■ **PROBLEM DETAILS**: List the four lettered headings, A through D, that follow the subject line in the Library 2000 progress report below.

■ **SELECTED TEXT**:
"""
Library 2000 Quarterly Progress Report

April 1 -- June 30, 1994

From: MIT component of CS-TR project
(Jerry Saltzer and Greg Anderson)

To: Bob Kahn, CNRI

Subject: Quarterly Progress report, April 1--June 30, 1994

  • A. Administrative
  • B. Technical/research
  • C. Talks and papers
  • D. Meetings

  • A. Administrative

    Mostly "administrative" things, relating to startup of on-line technical report services:

    Delivery of the hardware under a grant from the IBM Corporation was completed, with the arrival of four RS/6000 220 desktop workstations, to be used by students and staff for program development.

    Document Services took delivery of a second scanner, a Fujitsu 3096G. This device is nominally capable of much faster scanning than the previously acquired Hewlett-Packard scanner. However, as of the end of the quarter a number of hardware and software compatibility problems had emerged and were not yet resolved. The two most important problems are that the Fujitsu's white-level calibration changes when switching from flatbed to automatic document feed and transmission of scanned data to the controlling computer is substantially slower than the scanning rate. We are in contact with the vendors of both the hardware and software to resolve these problems, and are also investigating alternate suppliers of scanning software.
"""
■ **PROVIDED DATA**:
"""
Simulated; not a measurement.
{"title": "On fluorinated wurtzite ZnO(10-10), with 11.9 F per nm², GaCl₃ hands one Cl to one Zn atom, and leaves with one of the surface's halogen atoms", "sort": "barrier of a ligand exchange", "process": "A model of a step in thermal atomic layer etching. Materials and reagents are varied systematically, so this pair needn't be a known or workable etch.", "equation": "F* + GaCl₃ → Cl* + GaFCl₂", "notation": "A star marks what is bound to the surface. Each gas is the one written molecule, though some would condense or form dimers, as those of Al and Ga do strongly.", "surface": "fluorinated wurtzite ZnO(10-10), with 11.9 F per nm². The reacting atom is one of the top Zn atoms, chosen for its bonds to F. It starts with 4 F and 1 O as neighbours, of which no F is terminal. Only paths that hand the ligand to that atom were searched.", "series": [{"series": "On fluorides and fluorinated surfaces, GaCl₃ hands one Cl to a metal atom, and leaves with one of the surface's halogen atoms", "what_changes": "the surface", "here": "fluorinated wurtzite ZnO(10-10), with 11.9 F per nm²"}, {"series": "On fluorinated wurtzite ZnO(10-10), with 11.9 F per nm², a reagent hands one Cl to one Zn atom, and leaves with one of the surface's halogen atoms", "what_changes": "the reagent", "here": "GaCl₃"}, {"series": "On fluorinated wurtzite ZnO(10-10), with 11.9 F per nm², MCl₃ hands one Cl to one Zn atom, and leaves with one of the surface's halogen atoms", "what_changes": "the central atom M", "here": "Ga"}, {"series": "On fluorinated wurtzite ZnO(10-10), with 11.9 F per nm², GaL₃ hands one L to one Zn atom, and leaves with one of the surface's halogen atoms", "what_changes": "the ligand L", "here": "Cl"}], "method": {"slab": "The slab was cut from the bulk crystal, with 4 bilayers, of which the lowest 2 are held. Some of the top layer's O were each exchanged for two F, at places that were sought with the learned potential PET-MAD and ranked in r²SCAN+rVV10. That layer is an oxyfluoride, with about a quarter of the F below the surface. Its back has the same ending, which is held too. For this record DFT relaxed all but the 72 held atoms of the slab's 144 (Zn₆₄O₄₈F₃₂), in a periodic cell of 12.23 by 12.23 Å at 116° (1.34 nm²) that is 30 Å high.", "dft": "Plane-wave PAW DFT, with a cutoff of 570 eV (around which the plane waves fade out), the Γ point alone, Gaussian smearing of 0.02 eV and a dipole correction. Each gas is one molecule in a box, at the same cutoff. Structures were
"""
■ **ANSWER SECTION**:
A. Administrative
B. Technical/research
C. Talks and papers
D. Meetings